Except in times of severe stress, US demand for power has risen steadily over the years. During the past decade alone, rapid penetration of sophisticated electronics - from gaming devices and flat-screen televisions to cellular phones and laptop computers--has pushed electricity’s share of total energy consumption to more than 40 percent.
Although this secular growth trend has remained in play for some time, the utility industry itself has changed immensely. Prior to the mid-1990s, state authorities regulated the production and distribution of electricity, setting prices that ostensibly guaranteed operators a reasonable rate of return on their investments. But some states opened the door for unregulated utilities that sell their electricity on the spot market, an experiment that came to a screeching halt when Enron collapsed in late 2001.
Today, a hybrid system prevails. The business of transmission and distribution (T&D) remains a regulated monopoly in all 50 states. However, 16 states allow consumers and businesses to choose from a list of officially sanctioned power generators and marketers. Independent power producers also sell electricity directly to utilities in almost every state.
The majority of publicly traded utilities boast both regulated and unregulated operations, though the business mix varies. All else being equal, the greater the percentage of overall revenue that a firm generates from its regulated operations - where rates are guaranteed - the better protected that company is against a recession.
Industry observers estimate that US power utilities will need to invest $1.5 trillion over the next 20 years to meet rising demand for electricity, address environmental concerns and update or replace aging infrastructure.
But investors must ask one basic question when evaluating utility stocks: Can the company earn a fair return on these investments? Regulated utilities that secure rate increases to support these needed capital projects will enjoy solid earnings growth and rising dividends, catalysts that typically send stock prices higher.
A decade ago, US electric utilities faced their toughest trial by fire since the Great Depression, largely because of excessive leverage taken on to support unregulated operations. By the time the sector bottomed in late 2002, more than two-dozen companies had declared bankruptcy or were on the brink of insolvency.
But the lessons learned during these dark days made for a bright future. Electric utilities slashed debt and sought to repair frayed relations with regulators.
When the 2007-09 recession and credit crunch hit, utilities were well-positioned to handle the shocks. Of the roughly 60 power providers with regulated operations, more than two-thirds increased their dividends during the crisis.

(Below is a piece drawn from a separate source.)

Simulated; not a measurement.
{"formula": "Ba6BiP3", "space_group": "P2_1/m", "property": "Seebeck coefficient against doping and temperature", "of": {"carriers": "electrons"}, "method": {"name": "Boltzmann equation at a constant relaxation time, on HSE06's bands with spin–orbit coupling, as our own script fitted them to its levels and r²SCAN's", "program": "The DFT code and BoltzTraP2 26.3.1", "known_error": "In our tests on 16 doped crystals with gaps under 1 eV in r²SCAN, it missed 66 measured coefficients by 20 μV/K in the median, and nine in ten by under 70."}, "notes": ["BoltzTraP2 interpolated the bands from 161 k-points that symmetry leaves distinct, and misses further points near the edges by about 3 meV.", "Each mass is that of one parabolic band with as many electrons and the same conductivity or Seebeck coefficient. Those are of the electrons alone, and count the undoped crystal's own among them.", "The values without an axis are for grains of all orientations side by side. In so low a symmetry the axes are the conductivity's principal ones, which are found anew at each doping and temperature.", "While one sign of carrier conducts, the coefficient depends on how the relaxation time changes with energy, and not on its length. The second set of values has scattering in proportion to the density of states, which in doped crystals missed measurements by more, nearly always falling short, and sometimes had the wrong sign.", "Doping only moves the Fermi level in the static crystal's bands, which is crude at 10²¹ per cm³. Phonon drag and polarons are left out, and whether the crystal can be so doped or so heated isn't calculated.", "The remaining notes are on the crystal's structure and ground state.", "Without spin–orbit coupling, the gap in r²SCAN+rVV10 of a compound of Pb, Bi or Po can be far wider than the real one, as it is in PbTe and Bi₂Te₃.", "With spin–orbit coupling a gap in r²SCAN+rVV10 is usually too narrow, so it needn't be nearer the real one than the gap without."], "caution": "Some of these results are doubtful; see the notes after them.", "values": {"net_doping_per_cm3": [1e+18, 1e+19, 1e+20, 1e+21], "seebeck_coefficient_microvolt_per_K": {"300 K": [-442, -250, -110, -42], "600 K": [-575, -382, -206, -70], "900 K": [-128, -430, -263, -94]}, "seebeck_coefficient_with_scattering_by_density_of_states_microvolt_per_K": {"300 K": [-379, -186, -28, 32], "600 K": [-482, -287, -102, 22], "900 K": [-127, -340, -166, -8]}, "seebeck_coefficient_by_axis_microvolt_per_K": {"best conducting": {"300 K": [-431, -240, -112, -51], "600 K": [-574, -384, -211, -74], "900 K": [75, -413, -267, -95]}, "second": {"300 K": [-454, -260, -108, -31], "600 K": [-576, -380, -200, -64], "900 K": [-549, -446, -257, -89]}, "third": {"300 K": [-450, -257, -108, -32], "600 K": [-576, -380, -201, -67], "900 K": [-533, -450, -262, -98]}}, "conductivity_over_relaxation_time_1e18_per_ohm_m_s": {"300 K": [0.058, 0.57, 4.6, 18], "600 K": [0.035, 0.35, 3.0, 15], "900 K": [0.062, 0.22, 2.0, 12]}, "conductivity_over_relaxation_time_by_axis_1e18_per_ohm_m_s": {"best conducting": {"300 K": [0.088, 0.84, 6.3, 29], "600 K": [0.052, 0.51, 4.3, 24], "900 K": [0.13, 0.34, 3.0, 19]}, "second": {"300 K": [0.05, 0.5, 4.4, 15], "600 K": [0.032, 0.31, 2.7, 13], "900 K": [0.036, 0.19, 1.8, 10]}, "third": {"300 K": [0.036, 0.36, 3.0, 10], "600 K": [0.022, 0.22, 1.9, 8.8], "900 K": [0.026, 0.14, 1.2, 7.4]}}, "undoped_seebeck_coefficient_microvolt_per_K": {"600 K": 13, "900 K": 92}, "undoped_seebeck_coefficient_with_scattering_by_density_of_states_microvolt_per_K": {"600 K": -138, "900 K": 63}, "undoped_seebeck_coefficient_by_axis_microvolt_per_K": {"best conducting": {"600 K": 283, "900 K": 275}, "second": {"600 K": -682, "900 K": -527}, "third": {"600 K": -642, "900 K": -492}}, "undoped_conductivity_over_relaxation_time_1e18_per_ohm_m_s": {"600 K": 0.0029, "900 K": 0.061}, "undoped_conductivity_over_relaxation_time_by_axis_1e18_per_ohm_m_s": {"best conducting": {"600 K": 0.0062, "900 K": 0.14}, "second": {"600 K": 0.0014, "900 K": 0.025}, "third": {"600 K": 0.001, "900 K": 0.018}}, "undoped_carriers_of_each_sign_per_cm3": {"600 K": 4e+16, "900 K": 1.2e+18}, "fermi_level_above_the_conduction_band_bottom_eV": {"300 K": [-0.07, 0.0, 0.09, 0.22], "600 K": [-0.22, -0.1, 0.03, 0.2], "900 K": [-0.37, -0.23, -0.05, 0.17]}, "conductivity_mass_in_electron_masses": {"300 K": [0.49, 0.5, 0.62, 1.5], "600 K": [0.8, 0.81, 0.95, 1.9], "900 K": [1.3, 1.3, 1.4, 2.3]}, "seebeck_mass_in_electron_masses": {"300 K": [0.67, 0.68, 0.87, 1.4], "600 K": [0.96, 0.98, 1.1, 1.2], "900 K": [1.1, 1.1, 1.2, 1.1]}, "highest_power_factor_over_relaxation_time_1e10_W_per_m_K2_s": {"300 K": 6.6, "600 K": 14, "900 K": 17}, "doping_at_that_power_factor_per_cm3": {"300 K": 3e+20, "600 K": 2e+20, "900 K": 3e+20}, "seebeck_coefficient_at_that_power_factor_microvolt_per_K": {"300 K": -82, "600 K": -153, "900 K": -179}, "with_a_coefficient_of_at_least_100_microvolt_per_K": {"highest_power_factor_over_relaxation_time_1e10_W_per_m_K2_s": {"300 K": 5.8}, "doping_at_that_power_factor_per_cm3": {"300 K": 1e+20}, "seebeck_coefficient_at_that_power_factor_microvolt_per_K": {"300 K": -100}}, "gap_of_these_bands_eV": 0.78}, "structure": {"cell": {"a": 12.933, "b": 4.862, "c": 13.396, "beta": 107.54}, "sites": [["Ba", "2e", 0.0304, 0.25, 0.3985], ["Ba", "2e", 0.1053, 0.25, 0.9461], ["Ba", "2e", 0.377, 0.25, 0.5454], ["Ba", "2e", 0.5799, 0.25, 0.9125], ["Ba", "2e", 0.7031, 0.25, 0.2414], ["Ba", "2e", 0.7829, 0.25, 0.7282], ["Bi", "2e", 0.4377, 0.25, 0.2985], ["P", "2e", 0.0415, 0.25, 0.1688], ["P", "2e", 0.3374, 0.25, 0.911], ["P", "2e", 0.8169, 0.25, 0.4945]], "relaxed_in": "r²SCAN+rVV10", "starting_structure": "a calculated one from the Alexandria database"}, "ground_state": {"method": "r²SCAN+rVV10", "program": "dft", "energy_above_hull_meV_per_atom": 18, "magnetic_order": "none"}, "notes_on_the_results": {"notes": ["The bands are r²SCAN's, corrected by a fit to HSE06's own levels at 35 k-points. Near the edges the fit misses a point that is left out of it by about 7 meV, on average.", "The bands have a gap of 0.78 eV, against a gap of 0.56 eV in r²SCAN with spin–orbit coupling. HSE06 was made self-consistent on a thin k-mesh, which can widen a narrow gap by about 0.05 eV.", "Within 0.3 eV of their bottom, the conduction bands have minima at Γ (one valley, shared by 2 bands), at a point near k = (0.5, 0.4, 0) (2 valleys, 0.15 eV higher) and at the zone-boundary point k = (0.5, 0, −0.5) (one valley, 0.26 eV higher). Here k is in the reciprocal axes of the conventional cell. Valleys with a barrier of under 15 meV between them count as one.", "The undoped crystal's own electrons and holes change the coefficient by 10 μV/K or more up to 10¹⁹ per cm³ at 900 K, and the second set's often at heavier doping and lower temperature too. Those values hang on the gap, and on giving electrons and holes the same relaxation time.", "The undoped values hang on the gap, and the coefficient above all on the assumption that electrons and holes have the same relaxation time. At 600 K the two sets disagree even in its sign, so the bands alone don't settle it. At 600 K they hold only for a perfect crystal, since a real one's defects can outnumber so few carriers. At 300 K the gap is too wide for the sums to give them.", "The highest power factor is sought among the dopings of 10¹⁷ to 10²¹ per cm³ that give the coefficient the carriers' own sign, and leave the Fermi level within 0.5 eV of the gap. At 300 K its coefficient is under 100 μV/K in size, so the carriers' own conduction of heat would leave a poor thermoelectric."]}, "run_times": {"this_property": ["r²SCAN single point (20 atoms, 16 k-points): 22 s on 4 vCPUs (AMD EPYC).", "r²SCAN single point (20 atoms, 48 k-points): 14 s on 16 vCPUs (AMD EPYC).", "r²SCAN single point with band energies, 2 runs (20 atoms, 36 k-points): 16 s (bands at 5 k-points) and 29 s (bands at 71 k-points) on 16 vCPUs (AMD EPYC).", "r²SCAN+SOC single point with band energies, 7 runs (20 atoms, 24 k-points): from 25 s (bands at 18 k-points) to 2.7 min (bands at 68 k-points) on 16 vCPUs, summing to 7.7 min.", "Gaussian-process model of a hybrid's correction to the bands, 3 runs: 1 to 2 s each on 4 vCPUs (Intel Xeon), summing to 4 s.", "HSE06+SOC single point with band energies, 5 runs (20 atoms, 8 k-points, bands at 6 k-points, light settings): 2.0 to 7.0 min each on 32 vCPUs, summing to 21 min.", "BoltzTraP2, band interpolation and Boltzmann transport (20 atoms, 17 bands, 161 irreducible k-points): 6 s on 4 vCPUs (Intel Xeon).", "BoltzTraP2, band interpolation and search for valleys (20 atoms, 17 bands, 161 irreducible k-points): 3 s on 4 vCPUs (Intel Xeon).", "Together these used 14 vCPU-hours."]}}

Nevertheless, investors give power companies little credit for their resilience and relentless dividend hikes over the past two years:
The Philadelphia Stock Exchange Utility Index is still roughly 25 percent off its 2007 high.
In another example, shares of Exelon Corp (NYSE: EXC) trade at less than half their July 2008 high, weighed down by weak spot prices for output from its nuclear reactors. But conservative financial policies cushion the company’s dividend even in the worst-case scenario. Meanwhile, a proposed merger with Constellation Energy (NYSE: CEG) would reduce costs and limit the impact of lower power prices on earnings.

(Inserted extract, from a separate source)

[4.479097, 4.107226, 0.285839], [0.384606, 0.076092, 25.903066], [0.384605, 0.076092, 33.992603], [0.384606, 0.076092, 42.08214], [2.477785, 2.937592, 25.903066], [2.477785, 2.937592, 33.992603], [2.477785, 2.937592, 42.08214], [1.244348, 1.615774, 28.21129], [1.244348, 1.615774, 36.300827], [1.244348, 1.615774, 44.390364], [4.105848, 1.245726, 27.639611], [4.105848, 1.245726, 35.729148], [4.105848, 1.245726, 43.818685], [1.618042, 4.477274, 28.21129], [1.618042, 4.477274, 36.300827], [1.618042, 4.477274, 44.390364], [4.479542, 4.107226, 27.639611], [4.479542, 4.107226, 35.729148], [4.479542, 4.107226, 43.818685], [5.339286, 5.646908, 21.858298], [5.339286, 5.646908, 29.947835], [5.339286, 5.646908, 38.037372], [5.339286, 5.646908, 46.126909], [3.246105, 2.785408, 29.947835], [3.246105, 2.785408, 38.037372], [3.246106, 2.785408, 46.126909], [0.000446, -0.0, 23.880682], [0.000446, -0.0, 31.970219], [0.000446, -0.0, 40.059756], [2.861946, 2.8615, 23.880682], [2.861945, 2.8615, 31.970219], [2.861946, 2.8615, 40.059756], [2.8615, 2.8615, -0.0], [0.000446, -0.0, 27.925451], [0.000446, -0.0, 36.014988], [0.000446, -0.0, 44.104525], [2.861946, 2.8615, 27.925451], [2.861945, 2.8615, 36.014988], [2.861946, 2.8615, 44.104525], [2.89312, 5.571609, 25.903066], [2.89312, 5.571609, 33.992603], [2.89312, 5.571609, 42.08214], [5.69227, 2.710109, 25.903066], [5.692271, 2.710109, 33.992603], [5.69227, 2.710109, 42.08214], [2.830771, 0.151391, 21.858298], [2.83077, 0.151391, 29.947835], [2.830771, 0.151391, 38.037372], [2.830771, 0.151391, 46.126909], [0.031621, 3.012891, 29.947835], [0.031621, 3.012891, 38.037372], [0.031621, 3.012891, 46.126909]]}, "structure_after_relaxing_A": {"symbols": ["O", "O", "O", "O", "O", "O", "O", "O", "O", "O", "O", "O", "O", "O", "O", "O", "O", "O", "O", "O", "O", "O", "O", "O", "O", "O", "O", "O", "O", "O", "O", "O", "O", "Ta", "Ta", "Ta", "Nb", "Nb", "Nb", "Nb", "Nb", "Ta", "Ta", "Ta", "K", "K", "K", "K", "K", "K", "K", "K", "K", "K", "K", "O", "O", "O", "O", "O", "O", "O", "O", "O", "O", "O", "O", "O", "O", "O", "O", "O", "O", "O", "O", "O", "O", "O", "O", "O", "O", "O", "O", "O", "O", "O", "O", "O", "O", "O", "O", "O", "O", "O", "Sn", "Sn", "Sn", "Sn", "Sn", "Sn", "Sn", "Sn", "Sn", "Sn", "Sn", "Sn", "Sn", "Sr", "Sr", "Sr", "Sr", "Sr", "Sr", "Sr", "Sr", "Sr", "Sr", "Sr", "Sr", "Sr"], "cell": [[5.723, 0.0, 0.0], [0.0, 5.723, 0.0], [0.000446, 0.0, 48.149293]], "positions": [[1.40585, 1.410811, 47.939084], [1.428166, 1.427824, 7.948138], [1.396049, 1.420932,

Higher wholesale electricity and natural gas prices would give a big lift to Exelon Corp’s bottom line next year. So would the expected early 2012 close of its merger with Constellation Energy Group and the certain shutdown of a raft of 50-year-old coal plants in the Northeast US.
Four factors have prevented superior performance from showing up in Exelon’s share price to date: overall stock market weakness, the wait until the close of the Constellation deal, a prospective “earnings cliff,” when price hedges expire on power sales starting in 2012, and the cost of potential new Nuclear Regulatory Commission (NRC) rules for nuclear plants, following its post-Fukushima review.
Happily, the only real remaining challenge to the Constellation deal is Maryland regulators’ OK, which now seems a matter of working a mutually acceptable deal on rates. That merger, in turn, will offset the earnings cliff with savings.
Market conditions will weigh heavily in the near term. But solid earnings and the resolution of these issues will ultimately break Exelon shares out of the low 40s range it's held for more than two years.
Why have utility stocks lagged the broader market? Despite the sector’s reputation for defensive growth, the group has rallied when the economic outlook improves and slid when fear of a second recession picks up steam. With valuations still at bargain levels, now is a great time to pick up our favorite utility stocks, and lock in remunerative dividend yields.
Moreover, as I said in my InvestingDaily.com article on dividend investing:
low-debt, low-payout-ratio companies with revenue-secure businesses do weather recessions--and do keep paying and increasing dividends in the bargain. You may see some ups and downs in share prices. But they’re a far better place to sit out a recession than cash, which is a guaranteed loser after inflation and taxes.